───── Text passage ─────

Units can be combined with prefixes to express multiples or submultiples, and can be combined algebraically (through multiplication and division) to form compound units.

A unit object in units.yaml typically has the following structure:

- identifiers:
  - id: unit_id
    type: type_identifier
  quantity_references:
  - id: quantity_id
    type: type_identifier
  names:
  - names
  root: true|false
  short: unit_short_name
  symbols:
  - id: symbol_id
    ascii: ASCII representation
    html: "HTML representation"
    mathml: "MathML representation"
    latex: "LaTeX representation"
    unicode: "Unicode representation"
  dimension_reference:
    id: dimension_id
    type: type_identifier
  unit_system_reference:
  - id: unit_system_id
    type: type_identifier
  # Optional fields for derived units:
  prefixed: true|false

  # Note: Use either root_units OR si_derived_bases, but not both together

  # Use root_units for composite units that include any non-SI or non-SI-derived units
  # root_units can also contain SI units
  root_units:
  - power: power_numerator
    unit_reference:
      id: unit_id
      type: type_identifier
    prefix_reference:
      id: prefix_id
      type: type_identifier

  # Use si_derived_bases only for composite units that use exclusively SI base units
  si_derived_bases:
  - power: power_numerator
    unit_reference:
      id: unit_id
      type: type_identifier
    prefix_reference:
      id: prefix_id
      type: type_identifier

For example:

- identifiers:
  - id: NISTu5
    type: nist
  quantity_references:
  - id: NISTq5
    type: nist
  names:
  - value: kelvin
    lang: en
  - value: kelvin
    lang: fr
  root: true
  short: kelvin
  symbols:
  - latex: "\\ensuremath{\\mathrm{K}}"

─────

#### What is being asked
Use the text on unit objects in units.yaml to answer these:
(a) What can units be combined with to express multiples or submultiples?
(b) Which field is meant only for composite units that use exclusively SI base units?
(c) What id is listed under "quantity_references" for the kelvin unit?

───── Dataset ─────

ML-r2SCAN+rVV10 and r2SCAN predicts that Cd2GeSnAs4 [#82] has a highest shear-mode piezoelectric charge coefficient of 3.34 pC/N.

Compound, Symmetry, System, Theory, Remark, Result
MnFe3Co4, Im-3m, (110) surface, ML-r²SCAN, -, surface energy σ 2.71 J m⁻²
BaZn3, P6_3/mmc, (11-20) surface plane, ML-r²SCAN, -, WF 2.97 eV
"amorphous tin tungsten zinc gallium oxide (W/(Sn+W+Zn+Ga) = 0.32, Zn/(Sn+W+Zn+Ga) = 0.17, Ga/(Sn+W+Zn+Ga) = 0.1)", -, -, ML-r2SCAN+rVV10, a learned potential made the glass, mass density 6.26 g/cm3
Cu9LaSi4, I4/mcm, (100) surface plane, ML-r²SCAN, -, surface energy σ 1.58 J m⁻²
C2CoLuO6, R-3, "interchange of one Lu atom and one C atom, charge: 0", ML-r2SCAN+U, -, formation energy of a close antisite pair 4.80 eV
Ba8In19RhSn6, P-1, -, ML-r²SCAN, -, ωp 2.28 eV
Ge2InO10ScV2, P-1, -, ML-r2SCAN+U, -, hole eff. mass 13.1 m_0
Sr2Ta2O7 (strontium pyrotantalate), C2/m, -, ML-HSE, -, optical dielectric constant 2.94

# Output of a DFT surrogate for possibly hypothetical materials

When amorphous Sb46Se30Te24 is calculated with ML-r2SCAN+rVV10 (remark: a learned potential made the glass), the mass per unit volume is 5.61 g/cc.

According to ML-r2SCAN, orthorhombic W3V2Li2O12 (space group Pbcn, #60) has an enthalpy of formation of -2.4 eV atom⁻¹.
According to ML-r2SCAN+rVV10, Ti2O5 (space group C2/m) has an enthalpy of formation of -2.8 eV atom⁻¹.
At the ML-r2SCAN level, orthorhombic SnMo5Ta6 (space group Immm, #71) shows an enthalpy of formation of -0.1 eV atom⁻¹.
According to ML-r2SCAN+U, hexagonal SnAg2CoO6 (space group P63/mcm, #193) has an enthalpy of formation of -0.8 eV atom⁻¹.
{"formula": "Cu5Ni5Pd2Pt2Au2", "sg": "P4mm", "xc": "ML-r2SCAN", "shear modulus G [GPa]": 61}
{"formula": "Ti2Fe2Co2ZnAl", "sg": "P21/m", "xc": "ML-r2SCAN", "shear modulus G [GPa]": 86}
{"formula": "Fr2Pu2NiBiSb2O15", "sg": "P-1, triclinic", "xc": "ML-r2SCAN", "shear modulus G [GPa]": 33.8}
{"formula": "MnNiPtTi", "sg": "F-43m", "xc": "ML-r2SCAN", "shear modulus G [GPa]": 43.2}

─────

#### Exercise solution
(a) Prefixes
(b) si_derived_bases
(c) NISTq5